What you need to do:
Extract all of the data and reproduce it precisely.

Data excerpt:
════════════════
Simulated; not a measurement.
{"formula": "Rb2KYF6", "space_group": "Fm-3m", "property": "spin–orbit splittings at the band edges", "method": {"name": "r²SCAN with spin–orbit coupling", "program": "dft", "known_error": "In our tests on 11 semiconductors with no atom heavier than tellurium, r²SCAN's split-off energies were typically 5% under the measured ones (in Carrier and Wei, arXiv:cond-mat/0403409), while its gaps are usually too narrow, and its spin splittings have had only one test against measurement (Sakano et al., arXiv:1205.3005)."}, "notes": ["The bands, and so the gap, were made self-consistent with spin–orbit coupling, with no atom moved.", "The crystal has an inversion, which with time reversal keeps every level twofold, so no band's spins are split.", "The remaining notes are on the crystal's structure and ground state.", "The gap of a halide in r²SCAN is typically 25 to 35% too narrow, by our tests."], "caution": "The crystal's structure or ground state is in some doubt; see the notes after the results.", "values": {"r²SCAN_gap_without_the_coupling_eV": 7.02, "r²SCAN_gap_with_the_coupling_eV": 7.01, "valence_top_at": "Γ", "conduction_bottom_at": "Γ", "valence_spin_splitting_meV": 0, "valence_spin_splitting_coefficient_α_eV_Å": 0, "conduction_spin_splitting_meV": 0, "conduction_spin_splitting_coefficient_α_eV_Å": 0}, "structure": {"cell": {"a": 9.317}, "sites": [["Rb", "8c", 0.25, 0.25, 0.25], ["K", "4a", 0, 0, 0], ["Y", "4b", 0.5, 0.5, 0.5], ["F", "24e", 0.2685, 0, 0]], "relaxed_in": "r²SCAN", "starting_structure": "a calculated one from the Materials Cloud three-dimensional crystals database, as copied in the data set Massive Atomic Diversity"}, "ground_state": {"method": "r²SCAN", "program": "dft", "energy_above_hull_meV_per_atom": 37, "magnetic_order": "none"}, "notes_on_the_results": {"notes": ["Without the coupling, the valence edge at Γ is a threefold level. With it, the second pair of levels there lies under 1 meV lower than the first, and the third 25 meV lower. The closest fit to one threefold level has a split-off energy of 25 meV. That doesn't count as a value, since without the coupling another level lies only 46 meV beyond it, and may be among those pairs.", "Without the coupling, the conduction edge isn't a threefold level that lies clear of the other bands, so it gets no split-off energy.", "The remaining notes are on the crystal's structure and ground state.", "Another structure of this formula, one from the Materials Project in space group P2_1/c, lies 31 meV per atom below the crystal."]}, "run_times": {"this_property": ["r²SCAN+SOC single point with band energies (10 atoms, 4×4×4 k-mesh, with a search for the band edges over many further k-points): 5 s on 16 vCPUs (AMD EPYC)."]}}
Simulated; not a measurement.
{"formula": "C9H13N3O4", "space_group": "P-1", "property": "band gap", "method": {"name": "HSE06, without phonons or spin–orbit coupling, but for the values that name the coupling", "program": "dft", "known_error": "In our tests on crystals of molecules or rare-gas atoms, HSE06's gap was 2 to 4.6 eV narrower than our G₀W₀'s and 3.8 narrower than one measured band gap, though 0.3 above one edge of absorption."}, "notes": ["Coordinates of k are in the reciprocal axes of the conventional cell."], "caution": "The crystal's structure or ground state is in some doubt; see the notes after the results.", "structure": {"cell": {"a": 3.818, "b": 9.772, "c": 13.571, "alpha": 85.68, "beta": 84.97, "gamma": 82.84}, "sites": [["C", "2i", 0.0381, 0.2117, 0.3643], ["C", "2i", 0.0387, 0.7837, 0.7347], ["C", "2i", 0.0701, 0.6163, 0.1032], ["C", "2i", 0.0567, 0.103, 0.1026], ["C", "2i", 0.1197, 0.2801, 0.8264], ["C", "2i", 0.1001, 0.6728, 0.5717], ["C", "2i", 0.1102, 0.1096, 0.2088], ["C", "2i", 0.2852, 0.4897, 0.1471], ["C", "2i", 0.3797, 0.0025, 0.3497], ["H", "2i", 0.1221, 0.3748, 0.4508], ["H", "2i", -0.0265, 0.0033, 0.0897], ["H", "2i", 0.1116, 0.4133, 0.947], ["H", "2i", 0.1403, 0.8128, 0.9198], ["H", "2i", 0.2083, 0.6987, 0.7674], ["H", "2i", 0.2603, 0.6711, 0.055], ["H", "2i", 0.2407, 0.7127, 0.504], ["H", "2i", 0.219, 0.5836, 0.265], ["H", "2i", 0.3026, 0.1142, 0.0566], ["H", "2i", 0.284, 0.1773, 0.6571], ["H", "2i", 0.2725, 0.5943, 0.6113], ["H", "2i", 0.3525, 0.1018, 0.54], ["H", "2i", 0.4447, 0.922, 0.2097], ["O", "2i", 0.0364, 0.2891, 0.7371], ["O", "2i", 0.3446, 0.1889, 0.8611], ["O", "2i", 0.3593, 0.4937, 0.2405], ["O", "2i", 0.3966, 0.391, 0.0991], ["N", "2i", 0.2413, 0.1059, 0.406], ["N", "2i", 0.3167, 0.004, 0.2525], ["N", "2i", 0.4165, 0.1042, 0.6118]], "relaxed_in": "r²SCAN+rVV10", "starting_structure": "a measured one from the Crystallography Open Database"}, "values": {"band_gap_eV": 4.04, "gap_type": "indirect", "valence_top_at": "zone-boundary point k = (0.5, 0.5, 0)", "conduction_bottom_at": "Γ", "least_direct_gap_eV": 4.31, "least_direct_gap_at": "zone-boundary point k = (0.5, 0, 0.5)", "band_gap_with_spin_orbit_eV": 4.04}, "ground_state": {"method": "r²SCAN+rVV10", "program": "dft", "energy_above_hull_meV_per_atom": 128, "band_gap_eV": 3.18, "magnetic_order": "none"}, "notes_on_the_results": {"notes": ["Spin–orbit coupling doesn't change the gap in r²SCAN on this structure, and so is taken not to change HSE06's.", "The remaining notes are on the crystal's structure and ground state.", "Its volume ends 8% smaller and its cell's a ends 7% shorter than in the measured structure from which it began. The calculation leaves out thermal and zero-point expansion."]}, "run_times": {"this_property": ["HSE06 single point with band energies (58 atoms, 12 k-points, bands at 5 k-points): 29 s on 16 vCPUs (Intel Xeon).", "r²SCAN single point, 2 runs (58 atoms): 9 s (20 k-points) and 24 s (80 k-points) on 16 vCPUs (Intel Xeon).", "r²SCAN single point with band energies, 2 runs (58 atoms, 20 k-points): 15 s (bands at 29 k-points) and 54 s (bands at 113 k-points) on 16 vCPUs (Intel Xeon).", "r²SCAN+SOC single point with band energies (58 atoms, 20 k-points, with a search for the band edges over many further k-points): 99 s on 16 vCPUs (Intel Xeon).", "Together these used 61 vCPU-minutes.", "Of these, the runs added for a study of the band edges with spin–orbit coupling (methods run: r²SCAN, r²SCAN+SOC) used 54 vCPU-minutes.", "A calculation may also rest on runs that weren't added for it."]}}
════════════════
Answer area:
Simulated; not a measurement.
{"formula": "Rb2KYF6", "space_group": "Fm-3m", "property": "spin–orbit splittings at the band edges", "method": {"name": "r²SCAN with spin–orbit coupling", "program": "dft", "known_error": "In our tests on 11 semiconductors with no atom heavier than tellurium, r²SCAN's split-off energies were typically 5% under the measured ones (in Carrier and Wei, arXiv:cond-mat/0403409), while its gaps are usually too narrow, and its spin splittings have had only one test against measurement (Sakano et al., arXiv:1205.3005)."}, "notes": ["The bands, and so the gap, were made self-consistent with spin–orbit coupling, with no atom moved.", "The crystal has an inversion, which with time reversal keeps every level twofold, so no band's spins are split.", "The remaining notes are on the crystal's structure and ground state.", "The gap of a halide in r²SCAN is typically 25 to 35% too narrow, by our tests."], "caution": "The crystal's structure or ground state is in some doubt; see the notes after the results.", "values": {"r²SCAN_gap_without_the_coupling_eV": 7.02, "r²SCAN_gap_with_the_coupling_eV": 7.01, "valence_top_at": "Γ", "conduction_bottom_at": "Γ", "valence_spin_splitting_meV": 0, "valence_spin_splitting_coefficient_α_eV_Å": 0, "conduction_spin_splitting_meV": 0, "conduction_spin_splitting_coefficient_α_eV_Å": 0}, "structure": {"cell": {"a": 9.317}, "sites": [["Rb", "8c", 0.25, 0.25, 0.25], ["K", "4a", 0, 0, 0], ["Y", "4b", 0.5, 0.5, 0.5], ["F", "24e", 0.2685, 0, 0]], "relaxed_in": "r²SCAN", "starting_structure": "a calculated one from the Materials Cloud three-dimensional crystals database, as copied in the data set Massive Atomic Diversity"}, "ground_state": {"method": "r²SCAN", "program": "dft", "energy_above_hull_meV_per_atom": 37, "magnetic_order": "none"}, "notes_on_the_results": {"notes": ["Without the coupling, the valence edge at Γ is a threefold level. With it, the second pair of levels there lies under 1 meV lower than the first, and the third 25 meV lower. The closest fit to one threefold level has a split-off energy of 25 meV. That doesn't count as a value, since without the coupling another level lies only 46 meV beyond it, and may be among those pairs.", "Without the coupling, the conduction edge isn't a threefold level that lies clear of the other bands, so it gets no split-off energy.", "The remaining notes are on the crystal's structure and ground state.", "Another structure of this formula, one from the Materials Project in space group P2_1/c, lies 31 meV per atom below the crystal."]}, "run_times": {"this_property": ["r²SCAN+SOC single point with band energies (10 atoms, 4×4×4 k-mesh, with a search for the band edges over many further k-points): 5 s on 16 vCPUs (AMD EPYC)."]}}
Simulated; not a measurement.
{"formula": "C9H13N3O4", "space_group": "P-1", "property": "band gap", "method": {"name": "HSE06, without phonons or spin–orbit coupling, but for the values that name the coupling", "program": "dft", "known_error": "In our tests on crystals of molecules or rare-gas atoms, HSE06's gap was 2 to 4.6 eV narrower than our G₀W₀'s and 3.8 narrower than one measured band gap, though 0.3 above one edge of absorption."}, "notes": ["Coordinates of k are in the reciprocal axes of the conventional cell."], "caution": "The crystal's structure or ground state is in some doubt; see the notes after the results.", "structure": {"cell": {"a": 3.818, "b": 9.772, "c": 13.571, "alpha": 85.68, "beta": 84.97, "gamma": 82.84}, "sites": [["C", "2i", 0.0381, 0.2117, 0.3643], ["C", "2i", 0.0387, 0.7837, 0.7347], ["C", "2i", 0.0701, 0.6163, 0.1032], ["C", "2i", 0.0567, 0.103, 0.1026], ["C", "2i", 0.1197, 0.2801, 0.8264], ["C", "2i", 0.1001, 0.6728, 0.5717], ["C", "2i", 0.1102, 0.1096, 0.2088], ["C", "2i", 0.2852, 0.4897, 0.1471], ["C", "2i", 0.3797, 0.0025, 0.3497], ["H", "2i", 0.1221, 0.3748, 0.4508], ["H", "2i", -0.0265, 0.0033, 0.0897], ["H", "2i", 0.1116, 0.4133, 0.947], ["H", "2i", 0.1403, 0.8128, 0.9198], ["H", "2i", 0.2083, 0.6987, 0.7674], ["H", "2i", 0.2603, 0.6711, 0.055], ["H", "2i", 0.2407, 0.7127, 0.504], ["H", "2i", 0.219, 0.5836, 0.265], ["H", "2i", 0.3026, 0.1142, 0.0566], ["H", "2i", 0.284, 0.1773, 0.6571], ["H", "2i", 0.2725, 0.5943, 0.6113], ["H", "2i", 0.3525, 0.1018, 0.54], ["H", "2i", 0.4447, 0.922, 0.2097], ["O", "2i", 0.0364, 0.2891, 0.7371], ["O", "2i", 0.3446, 0.1889, 0.8611], ["O", "2i", 0.3593, 0.4937, 0.2405], ["O", "2i", 0.3966, 0.391, 0.0991], ["N", "2i", 0.2413, 0.1059, 0.406], ["N", "2i", 0.3167, 0.004, 0.2525], ["N", "2i", 0.4165, 0.1042, 0.6118]], "relaxed_in": "r²SCAN+rVV10", "starting_structure": "a measured one from the Crystallography Open Database"}, "values": {"band_gap_eV": 4.04, "gap_type": "indirect", "valence_top_at": "zone-boundary point k = (0.5, 0.5, 0)", "conduction_bottom_at": "Γ", "least_direct_gap_eV": 4.31, "least_direct_gap_at": "zone-boundary point k = (0.5, 0, 0.5)", "band_gap_with_spin_orbit_eV": 4.04}, "ground_state": {"method": "r²SCAN+rVV10", "program": "dft", "energy_above_hull_meV_per_atom": 128, "band_gap_eV": 3.18, "magnetic_order": "none"}, "notes_on_the_results": {"notes": ["Spin–orbit coupling doesn't change the gap in r²SCAN on this structure, and so is taken not to change HSE06's.", "The remaining notes are on the crystal's structure and ground state.", "Its volume ends 8% smaller and its cell's a ends 7% shorter than in the measured structure from which it began. The calculation leaves out thermal and zero-point expansion."]}, "run_times": {"this_property": ["HSE06 single point with band energies (58 atoms, 12 k-points, bands at 5 k-points): 29 s on 16 vCPUs (Intel Xeon).", "r²SCAN single point, 2 runs (58 atoms): 9 s (20 k-points) and 24 s (80 k-points) on 16 vCPUs (Intel Xeon).", "r²SCAN single point with band energies, 2 runs (58 atoms, 20 k-points): 15 s (bands at 29 k-points) and 54 s (bands at 113 k-points) on 16 vCPUs (Intel Xeon).", "r²SCAN+SOC single point with band energies (58 atoms, 20 k-points, with a search for the band edges over many further k-points): 99 s on 16 vCPUs (Intel Xeon).", "Together these used 61 vCPU-minutes.", "Of these, the runs added for a study of the band edges with spin–orbit coupling (methods run: r²SCAN, r²SCAN+SOC) used 54 vCPU-minutes.", "A calculation may also rest on runs that weren't added for it."]}}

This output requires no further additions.